**Document extract**
The number of shares subject to the 2005 Plan, any number of shares subject to any numerical limit in the 2005 Plan, and the number of shares and terms of any Incentive Award may be adjusted in the event of any change in our outstanding Common Stock by reason of any stock dividend, spin-off, stock split, reverse stock split, recapitalization, reclassification, merger, consolidation, liquidation, business combination or exchange of shares, or similar transaction.
 
The following is a description of the material provisions of the 2005 Plan.  The descriptions of the 2005 Plan, the Incentive Stock Option Agreement and the Non-Qualified Stock Option Agreement are qualified in their entirety by reference to the complete documents.
 
Equity Incentive Plan
 
The 2005 Plan enables the Board to provide equity-based incentives through grants or awards of Incentive Awards to our present and future employees, directors, consultants and other third party service providers.
 
Administration
 
The Compensation Committee of the Board, or a subcommittee of the Compensation Committee, administers the 2005 Plan.  Subject to the terms of the 2005 Plan, the Compensation Committee has complete authority and discretion to determine the terms of Incentive Awards.
 
Stock Options
 
The 2005 Plan authorizes the grant of Incentive Stock Options and Non-Qualified Stock Options.  Options granted under the 2005 Plan entitle the grantee, upon exercise, to purchase a specified number of shares of Common Stock from us at a specified exercise price per share.  The 2005 Plan administrator determines the period of time during which an option may be exercised, as well as any vesting schedule, except that no option may be exercised more than 10 years after the date of grant.  The exercise price for shares of Common Stock covered by an option cannot be less than the fair market value of the Common Stock on the date of grant unless we agree otherwise at the time of the grant.

**Exercise brief**
Answer these questions using the text above about the 2005 Plan.
1. Who can get equity-based incentives from the Board under the plan?
2. Who administers the plan?
3. At most, how many years after the grant date can an option be exercised?

**Information shown**
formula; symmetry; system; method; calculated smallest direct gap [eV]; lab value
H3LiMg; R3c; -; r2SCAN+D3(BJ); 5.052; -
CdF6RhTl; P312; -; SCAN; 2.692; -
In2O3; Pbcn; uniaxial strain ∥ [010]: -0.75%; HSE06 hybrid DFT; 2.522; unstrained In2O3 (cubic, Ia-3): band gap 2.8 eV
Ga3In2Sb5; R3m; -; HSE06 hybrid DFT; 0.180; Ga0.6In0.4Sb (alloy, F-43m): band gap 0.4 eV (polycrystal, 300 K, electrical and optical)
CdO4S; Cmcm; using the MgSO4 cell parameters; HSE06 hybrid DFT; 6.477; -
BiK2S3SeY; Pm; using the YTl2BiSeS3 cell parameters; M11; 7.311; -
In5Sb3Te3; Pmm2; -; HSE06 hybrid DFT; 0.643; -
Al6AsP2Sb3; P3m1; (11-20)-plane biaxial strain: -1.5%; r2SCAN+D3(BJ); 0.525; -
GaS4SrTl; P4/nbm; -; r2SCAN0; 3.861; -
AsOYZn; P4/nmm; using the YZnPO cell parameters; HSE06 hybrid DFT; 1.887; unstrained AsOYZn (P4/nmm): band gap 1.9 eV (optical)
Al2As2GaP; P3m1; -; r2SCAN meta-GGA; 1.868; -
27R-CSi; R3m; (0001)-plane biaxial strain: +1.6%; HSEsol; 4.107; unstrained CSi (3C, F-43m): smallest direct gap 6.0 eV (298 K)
--
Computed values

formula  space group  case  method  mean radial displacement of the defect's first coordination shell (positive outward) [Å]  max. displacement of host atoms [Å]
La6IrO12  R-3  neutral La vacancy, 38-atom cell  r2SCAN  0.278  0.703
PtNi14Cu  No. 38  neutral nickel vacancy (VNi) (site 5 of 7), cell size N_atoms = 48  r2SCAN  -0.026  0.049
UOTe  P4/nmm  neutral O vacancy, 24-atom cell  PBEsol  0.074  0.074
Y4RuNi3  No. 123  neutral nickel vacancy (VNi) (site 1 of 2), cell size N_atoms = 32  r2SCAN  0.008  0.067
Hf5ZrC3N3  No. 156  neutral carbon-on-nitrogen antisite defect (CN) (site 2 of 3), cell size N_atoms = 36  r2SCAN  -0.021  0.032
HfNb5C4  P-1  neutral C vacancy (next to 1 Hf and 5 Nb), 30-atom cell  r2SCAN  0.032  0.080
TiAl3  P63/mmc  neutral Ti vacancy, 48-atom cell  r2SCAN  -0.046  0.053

**Result below**
1. Present and future employees, directors, consultants and other third party service providers.
2. The Compensation Committee of the Board, or a subcommittee of that committee.
3. 10 years.